The stock market has obviously taken a turn for the better since its first quarter lows. In early March the stock market fell to its lowest level in 12 years. While much could be said and written about how and why the market lost so much value so quickly, it is interesting to note how the stock market in its infinite resiliency always comes back.
Have you ever wondered why? Because, despite all the markets risk, negativity, and volatility the stock market remains one of the best investment vehicles available. Secondarily, the markets thrive on a foundational principle of business, supply and demand. Essentially there are always people on the sidelines looking to buy and there are always people looking to sell. Trying to find the best place to either buy or sell is what sustains the market and there is a significant number of traders on either side.
No matter your position in a given market you will always be looking for a place to either enter or exit the market. Let’s assume that you did not hold a big position in any stocks during the downtrend of the last two years. This investor is looking to capitalize on lower prices and a potential for bigger gains. Now to be sure there is nothing in any economic data that suggest that the market is in store for a long-term recovery. Yet the market sustains itself with investors trying to find a bottom to the market.

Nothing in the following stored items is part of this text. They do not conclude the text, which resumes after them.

Relaxed structures: MgTaPtAu

In MgTaPtAu, every Pt atom was replaced by Co or Pd. Each began in the structure of MgTaPtAu, and the atoms and the lattice relaxed within its symmetry.

MgTaPtAu (P4mm), relaxed in r2SCAN (VASP):
{"group": "P4mm", "cell": {"a": 2.92, "c": 7.771}, "sites": [["Au", "1b", 0.5, 0.5, 0.7534], ["Mg", "1a", 0, 0, 0.0089], ["Pt", "1b", 0.5, 0.5, 0.2469], ["Ta", "1a", 0, 0, 0.4907]]}

MgTaPtAu (P4mm), relaxed in PBEsol (VASP):
{"group": "P4mm", "cell": {"a": 2.897, "c": 7.791}, "sites": [["Au", "1b", 0.5, 0.5, 0.7508], ["Mg", "1a", 0, 0, 0.0088], ["Pt", "1b", 0.5, 0.5, 0.2495], ["Ta", "1a", 0, 0, 0.4909]]}

MgTaPtAu (P4mm), relaxed in SCAN+rVV10 (VASP):
{"group": "P4mm", "cell": {"a": 2.869, "c": 7.733}, "sites": [["Au", "1b", 0.5, 0.5, 0.7535], ["Mg", "1a", 0, 0, 0.0084], ["Pt", "1b", 0.5, 0.5, 0.2473], ["Ta", "1a", 0, 0, 0.4909]]}

MgTaCoAu (P4mm), relaxed in PBEsol (VASP):
{"group": "P4mm", "cell": {"a": 2.965, "c": 7.038}, "sites": [["Au", "1b", 0.5, 0.5, 0.7518], ["Co", "1b", 0.5, 0.5, 0.2654], ["Mg", "1a", 0, 0, 0.0199], ["Ta", "1a", 0, 0, 0.4629]]}

MgTaCoAu (P4mm), relaxed in SCAN+rVV10 (VASP):
{"group": "P4mm", "cell": {"a": 2.953, "c": 6.961}, "sites": [["Au", "1b", 0.5, 0.5, 0.7549], ["Co", "1b", 0.5, 0.5, 0.2646], ["Mg", "1a", 0, 0, 0.0161], ["Ta", "1a", 0, 0, 0.4644]]}

MgTaPdAu (P4mm), relaxed in PBEsol (VASP):
{"group": "P4mm", "cell": {"a": 2.914, "c": 7.685}, "sites": [["Au", "1b", 0.5, 0.5, 0.7525], ["Mg", "1a", 0, 0, 0.0088], ["Pd", "1b", 0.5, 0.5, 0.2472], ["Ta", "1a", 0, 0, 0.4915]]}

MgTaPdAu (P4mm), relaxed in SCAN+rVV10 (VASP):
{"group": "P4mm", "cell": {"a": 2.899, "c": 7.622}, "sites": [["Au", "1b", 0.5, 0.5, 0.7553], ["Mg", "1a", 0, 0, 0.0065], ["Pd", "1b", 0.5, 0.5, 0.2451], ["Ta", "1a", 0, 0, 0.4932]]}

MgTaCoAu (P4mm), held on the lattice of MgTaPtAu, relaxed in r2SCAN (VASP):
{"group": "P4mm", "cell": {"a": 2.919, "c": 7.776}, "sites": [["Au", "1b", 0.5, 0.5, 0.7428], ["Co", "1b", 0.5, 0.5, 0.2694], ["Mg", "1a", 0, 0, 0.0275], ["Ta", "1a", 0, 0, 0.4602]]}

MgTaCoAu (P4mm), held on the lattice of MgTaPtAu, relaxed in PBEsol (VASP):
{"group": "P4mm", "cell": {"a": 2.897, "c": 7.789}, "sites": [["Au", "1b", 0.5, 0.5, 0.7411], ["Co", "1b", 0.5, 0.5, 0.2706], ["Mg", "1a", 0, 0, 0.0272], ["Ta", "1a", 0, 0, 0.461]]}

MgTaCoAu (P4mm), held on the lattice of MgTaPtAu, relaxed in SCAN+rVV10 (VASP):
{"group": "P4mm", "cell": {"a": 2.869, "c": 7.733}, "sites": [["Au", "1b", 0.5, 0.5, 0.7456], ["Co", "1b", 0.5, 0.5, 0.2693], ["Mg", "1a", 0, 0, 0.023], ["Ta", "1a", 0, 0, 0.4621]]}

Now take a look at the investor who did hold a sizable position in a recent downturn. This investor either sold or held his positions as the market continued its decline. What motive does this investor have? This investor is seeking to regain a position once held or trying to recover from a loss taken from selling on the way down. Again, the market will rise based on demand. This example applies to traders who buy long positions in stocks, but could easily be applied to short sellers.
No matter if you are trading long or short, options trading , trading currencies, mutual funds, ETF’s or anything in between supply and demand is what controls everything.